Turbo boost, activate! FUUUUUL POWAAAAHHHH!



Tomorrow is the first noon-hour concert that the brass studio is putting on at our university.  And I'm second from the end of the programme, playing the Honeggar Intrada.  It's an awesome piece of music, and I really love it, but... IT'S SOOOOO stressful.  I'm really bad at not choking up when I triple tongue, and I freak out in the introduction, even though I KNOW I can play it.  It's probably because I have a trend: I always sound really bad in rep class, and I always sound pretty bad in rehearsals when I have a solo line, but I sound pretty good playing the same thing in an ACTUAL concert.  I've convinced myself that it's because the concert isn't a rehearsal, and I only sound bad in rehearsal.  I doubt that's the case, maybe some psych major can prove me wrong.

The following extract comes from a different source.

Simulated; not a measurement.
{"formula": "CaY2Ag", "space_group": "P4mm", "property": "relaxed structure and formation energy", "method": {"name": "r²SCAN", "program": "dft", "known_error": "On alloys and other crystals with few anions or none in our tests, it missed measured formation enthalpies by 0.05 eV per atom and volumes by 1.5% on average. Its competing phases and elements may have used any of our builds. Put on one zero, their energies agreed within 0.13 meV per atom in nine of ten, but about one magnetic run in fifty ended in another state."}, "notes": ["A learned potential took the relaxation's first steps, and DFT finished it. No distortion of lower symmetry was looked for, except any that an order of spins or orbitals brings, so the crystal may be unstable against one.", "The hull is built from a list of measured and predicted phases of these elements, in the same method. Most of those were relaxed by a learned potential and then loosely by DFT, which in a few left the potential's cell as it was.", "In our tests the cohesive energies of 22 transition metals missed by 0.4 eV per atom on average, and a compound carries its elements' errors in proportion.", "The states at the Fermi level are averaged over about 0.1 eV.", "A label such as Y1 counts that element's sites, in the structure's order.", "The formation energy is relative to fcc Ca, hcp Y (ferromagnetic in r²SCAN, unlike the real metal; the moments lower that metal by about 40 meV per Y atom) and fcc Ag.", "Our list of phases has no other structure of this formula, so none was compared.", "r²SCAN can give a metal moments that are too large, or that the real one lacks, and can choose the wrong order."], "structure": {"cell": {"a": 3.656, "c": 9.084}, "sites": [["Ca", "1a", 0, 0, 0], ["Y", "1a", 0, 0, 0.4002], ["Y", "1b", 0.5, 0.5, 0.6704], ["Ag", "1b", 0.5, 0.5, 0.2164]], "relaxed_in": "r²SCAN", "before_relaxation": {"source": "a calculated one from the Alexandria database", "space_group": "P4mm", "cell": {"a": 3.605, "c": 9.247}, "sites": [["Ca", "1a", 0, 0, 0], ["Y", "1a", 0, 0, 0.4117], ["Y", "1b", 0.5, 0.5, 0.6819], ["Ag", "1b", 0.5, 0.5, 0.2162]]}}, "values": {"formation_energy_eV_per_atom": -0.114, "energy_above_hull_meV_per_atom": 56, "cohesive_energy_eV_per_atom": 3.41, "band_gap_eV": 0.0, "states_at_fermi_level_per_eV_per_atom": 0.51, "unenhanced_sommerfeld_coefficient_mJ_per_K2_per_mol_of_atoms": 1.19, "density_g_per_cm3": 4.46, "volume_Å3_per_atom": 30.35, "magnetic_order": "ferromagnetic", "kind_of_order_is_decided_in_this_method": true, "net_moment_μB_per_formula_unit": 1.82, "dimensions_of_bonding": 3, "is_polar": true, "nearest_neighbours_Å": {"Y–Ag": 3.08, "Ca–Ag": 3.25, "Y–Y": 3.56}, "neighbours": {"Ca": "4 Ag at 3.25 Å, 5 Y (1 at 3.64 and 4 at 3.96 Å) and 4 Ca at 3.66 Å", "Y1": "4 Ag at 3.08 Å, 8 Y (4 at 3.56 and 4 at 3.66 Å) and 1 Ca at 3.64 Å", "Y2": "8 Y (4 at 3.56 and 4 at 3.66 Å) and 4 Ca at 3.96 Å", "Ag": "4 Y at 3.08 Å, 4 Ca at 3.25 Å and 4 Ag at 3.66 Å"}, "lowest_mixture_of_other_formulas": [{"formula": "Y2Ag", "space_group": "Pnma", "share_of_atoms": 0.5, "formation_energy_eV_per_atom": -0.221, "structure_is_by_analogy": true}, {"formula": "Ca3Ag", "space_group": "Pnma", "share_of_atoms": 0.333, "formation_energy_eV_per_atom": -0.178, "structure_is_by_analogy": true}, {"formula": "Y", "share_of_atoms": 0.167}], "energy_above_that_mixture_meV_per_atom": 56}, "run_times": {"relaxation_and_ground_state": ["The learned potential PET-MAD, first guess at the structure, which DFT may not use (4 atoms): 15 s on 4 vCPUs (AMD EPYC).", "r²SCAN single point, 7 runs: from 8 s (4 atoms, 384 k-points, light settings) to 70 s (8 atoms, 256 k-points, spin-polarised, light settings) on 4 vCPUs (AMD EPYC), summing to 3.5 min.", "r²SCAN single point, 6 runs (spin-polarised): from 16 s to 46 s (both of those: 16 atoms, 96 k-points, light settings) on 16 vCPUs (AMD EPYC), summing to 3.0 min.", "r²SCAN relaxation (4 atoms, 300 k-points, spin-polarised, 5 steps): 34 s on 4 vCPUs (AMD EPYC).", "r²SCAN relaxation, 2 runs (4 atoms, spin-polarised, 5 steps): 33 s (1,800 k-points) and 36 s (1,620 k-points) on 16 vCPUs (AMD EPYC).", "r²SCAN single point (8 atoms, 192 k-points, spin-polarised, light settings): 2.1 min on 4 vCPUs (AMD EPYC).", "r²SCAN single point with band energies (4 atoms, 1,800 k-points, bands at 178 k-points, spin-polarised): 22 s on 16 vCPUs (AMD EPYC).", "Together these used 97 vCPU-minutes."]}}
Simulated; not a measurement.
{"formula": "ErMoO4Cl", "space_group": "C2/m", "property": "Raman spectrum", "method": {"name": "harmonic modes at Γ, from force constants, Born charges and Raman tensors by perturbation theory in r²SCAN, with Placzek's formula for a powder's areas at 532 nm and 300 K, off resonance", "program": "Our DFT code, with our own scripts for the modes, their symmetries and their areas", "known_error": "In our tests on 40 insulators, half of 110 measured Raman lines were met within 1.4%, and nine in ten within 7%; the line of largest area was the one that is measured strongest in 8 of 10 crystals (whose spectra we took from memory), and no efficiency was set against a measured one."}, "notes": ["Strongest means of largest area. Widths aren't calculated, and a narrow line may stand taller.", "Only a few kinds of bond are examined in naming a mode's motion, so it may also stretch others.", "Our tests of these vibrations against measurement had no crystal with a partly filled 4f shell in the core.", "The remaining notes are on the crystal's structure and ground state.", "Er is calculated as trivalent, with its 4f electrons held in the core, so their moment and levels are left out. Its PAW file is pslibrary's, regenerated with an added f projector that was set by agreement with VASP.", "The gap in r²SCAN is usually too narrow, but the 4f levels that are left out, above all Pr's and Tb's, can really lie inside a wide gap, and make the real one narrower still."], "structure": {"cell": {"a": 10.157, "b": 7.162, "c": 6.785, "beta": 107.41}, "sites": [["Er", "4i", 0.2229, 0, 0.1105], ["Mo", "4i", 0.3626, 0, 0.7314], ["O", "4i", 0.2954, 0, 0.4636], ["O", "4i", 0.4569, 0, 0.1989], ["O", "8j", 0.2006, 0.309, 0.1534], ["Cl", "4i", 0.0093, 0, 0.7645]], "relaxed_in": "r²SCAN", "starting_structure": "a calculated one from the Materials Project"}, "values": {"lines_allowed_by_symmetry": 21, "strongest_line_cm-1": 972, "strongest_line_percent_of_area": 32, "strongest_line_efficiency_1e-9_per_cm_per_sr": 340, "total_efficiency_1e-9_per_cm_per_sr": 1000, "lines": [{"frequency_cm-1": 55, "symmetry": "Bg", "area_percent_of_strongest": 6, "kinetic_energy_and_motion": "Cl 69%, Er 18%"}, {"frequency_cm-1": 90, "symmetry": "Ag", "area_percent_of_strongest": 10, "kinetic_energy_and_motion": "Er 78%"}, {"frequency_cm-1": 92, "symmetry": "Bg", "area_percent_of_strongest": 1, "kinetic_energy_and_motion": "Mo 32%, Er 28%, O 23%"}, {"frequency_cm-1": 106, "symmetry": "Ag", "area_percent_of_strongest": 6, "kinetic_energy_and_motion": "O 59%, Mo 17%, Er 16%"}, {"frequency_cm-1": 109, "symmetry": "Bg", "area_percent_of_strongest": 5, "kinetic_energy_and_motion": "O 59%, Er 29%"}, {"frequency_cm-1": 120, "symmetry": "Ag", "area_percent_of_strongest": 4, "kinetic_energy_and_motion": "Er 62%, O 23%"}, {"frequency_cm-1": 167, "symmetry": "Ag", "area_percent_of_strongest": 3, "kinetic_energy_and_motion": "Mo 38%, O 27%, Er 27%; shifts MoO₄ groups"}, {"frequency_cm-1": 185, "symmetry": "Ag", "area_percent_of_strongest": 2, "kinetic_energy_and_motion": "Mo 54%, O 38%; shifts MoO₄ groups"}, {"frequency_cm-1": 190, "symmetry": "Bg", "area_percent_of_strongest": "<1", "kinetic_energy_and_motion": "O 91%; turns MoO₄ groups"}, {"frequency_cm-1": 219, "symmetry": "Ag", "area_percent_of_strongest": 2, "kinetic_energy_and_motion": "Cl 71%, O 15%"}, {"frequency_cm-1": 226, "symmetry": "Bg", "area_percent_of_strongest": 6, "kinetic_energy_and_motion": "O 46%, Mo 33%, Er 20%"}, {"frequency_cm-1": 241, "symmetry": "Ag", "area_percent_of_strongest": 11, "kinetic_energy_and_motion": "Cl 91%"}, {"frequency_cm-1": 296, "symmetry": "Bg", "area_percent_of_strongest": 15, "kinetic_energy_and_motion": "O 96%; bends MoO₄ groups"}, {"frequency_cm-1": 310, "symmetry": "Ag", "area_percent_of_strongest": 20, "kinetic_energy_and_motion": "O 87%; bends MoO₄ groups"}, {"frequency_cm-1": 340, "symmetry": "Bg", "area_percent_of_strongest": 5, "kinetic_energy_and_motion": "O 93%; bends MoO₄ groups"}, {"frequency_cm-1": 365, "symmetry": "Ag", "area_percent_of_strongest": 35, "kinetic_energy_and_motion": "O 94%; bends MoO₄ groups"}, {"frequency_cm-1": 403, "symmetry": "Ag", "area_percent_of_strongest": 12, "kinetic_energy_and_motion": "O 85%; bends MoO₄ groups"}, {"frequency_cm-1": 825, "symmetry": "Bg", "area_percent_of_strongest": 8, "kinetic_energy_and_motion": "O 83%, Mo 17%; stretches Mo–O antisymmetrically"}, {"frequency_cm-1": 841, "symmetry": "Ag", "area_percent_of_strongest": 28, "kinetic_energy_and_motion": "O 81%, Mo 19%; stretches Mo–O antisymmetrically"}, {"frequency_cm-1": 871, "symmetry": "Ag", "area_percent_of_strongest": 32, "kinetic_energy_and_motion": "O 79%, Mo 21%; stretches Mo–O antisymmetrically"}, {"frequency_cm-1": 972, "symmetry": "Ag", "area_percent_of_strongest": 100, "kinetic_energy_and_motion": "O 99%; stretches Mo–O symmetrically"}], "optical_modes_by_where_symmetry_allows_them": {"Raman": "13Ag + 8Bg", "infrared": "7Au + 11Bu"}, "mean_electronic_permittivity": 3.53}, "ground_state": {"method": "r²SCAN", "program": "our DFT code", "energy_above_hull_meV_per_atom": 0, "magnetic_order_without_4f_moments": "none"}, "notes_on_the_results": {"notes": ["In the vibration at 972 cm⁻¹, with the largest move of an atom taken as 0.1 Å, the first-order changes of length include +0.07 to +0.10 Å for Mo–O (1.74 to 1.79 Å long, and changing most at 1.74) and −0.10 to 0.00 Å for Er–O (2.25 to 2.55 Å long, and changing most at 2.29).", "For the three strongest lines, the sites with at least 15% of the kinetic energy are: O1 (39%), O3 (37%) and O2 (23%) in the Ag line at 972 cm⁻¹; O2 (39%), O3 (38%) and O1 (16%) in the Ag line at 365 cm⁻¹; O1 (43%), O2 (22%) and Mo (21%) in the Ag line at 871 cm⁻¹. An element's sites are numbered in the structure's order.", "A separate calculation of its harmonic spectrum, by frozen waves, found no imaginary mode at its own wavevectors."]}, "run_times": {"this_property": ["Our DFT code, r²SCAN DFPT Γ-point phonons, permittivity and Born charges with their ground state (14 atoms, 48 k-points): 4.8 min on 16 vCPUs (AMD EPYC).", "Our DFT code, r²SCAN DFPT Raman tensors and χ⁽²⁾ with their ground state (14 atoms, 3×3×3 k-mesh, 4×4×4 k-mesh for the field's response in a reduced basis): 12 min on 16 vCPUs (Intel Xeon).", "Together these used 4.4 vCPU-hours."]}}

I'm kind of excited to hear how people are going to sound this year.  I've gotten a bit of an idea from rep class, but I want to see who gets jittery, who has learned to cope with performance nerves, who won't need to cope because they don't have them, and the like.  I used to have terrible performance anxiety.  How did I get rid of them?  You're not going to like this answer. :P

I'll be brutally honest with anyone who has a similar problem:  I got over fear of failure by failing.  I'd walk up on stage, and freak out, and the piece would be terrible.  Then, after a while, I got used to it, and the piece would still go not great, but I wouldn't freak because I expected that.  Then, the pieces slowly stopped going not great, and starting sounding good.  But I was so used to the worst possible outcome, so I wasn't nervous, as I had experienced the worst already.  It's kind of a lacklustre way to go about solving the problem, but hey, it worked.

Does anyone else get performance tunnel vision when they play?  I've had moments before when I'd realize, about halfway through a concert, "waitwhat... where'd that audience come from?"  I'd be so in the zone, so "we gon' play us a Symphony" that I forgot people were actually there to WATCH it.  Which I should probably consider at one point, but there's a LOT of things I should probably consider at one point, so I'll get there in due time.

Anyways, guess I should run through the piece at least once tonight.  Then bring my Silent Brass (^.^ <3) in tomorrow so I can stay fresh through a barrage of Bordogni/Rochut before I play.  Honeggar, I'll be glad when you're over... I have an easier time pacing myself in Legend. XD







>.>

1 comment:

  1. I know what you mean dude. I used to have a similar thing. Except I would get really good in rehearsal (or so I thought) with whatever band I was playing with for whatever event and then I would choke up live, because in rehearsal nobody would be watching me but for some reason during a live set people always watch the electric guitar player. I found "performance tunnel vision" actually helped. (although it's terrible from a public relations view point) but if I could completely forget the audience then I found I could play much better.

    How did your show go anyway? It was yesterday right?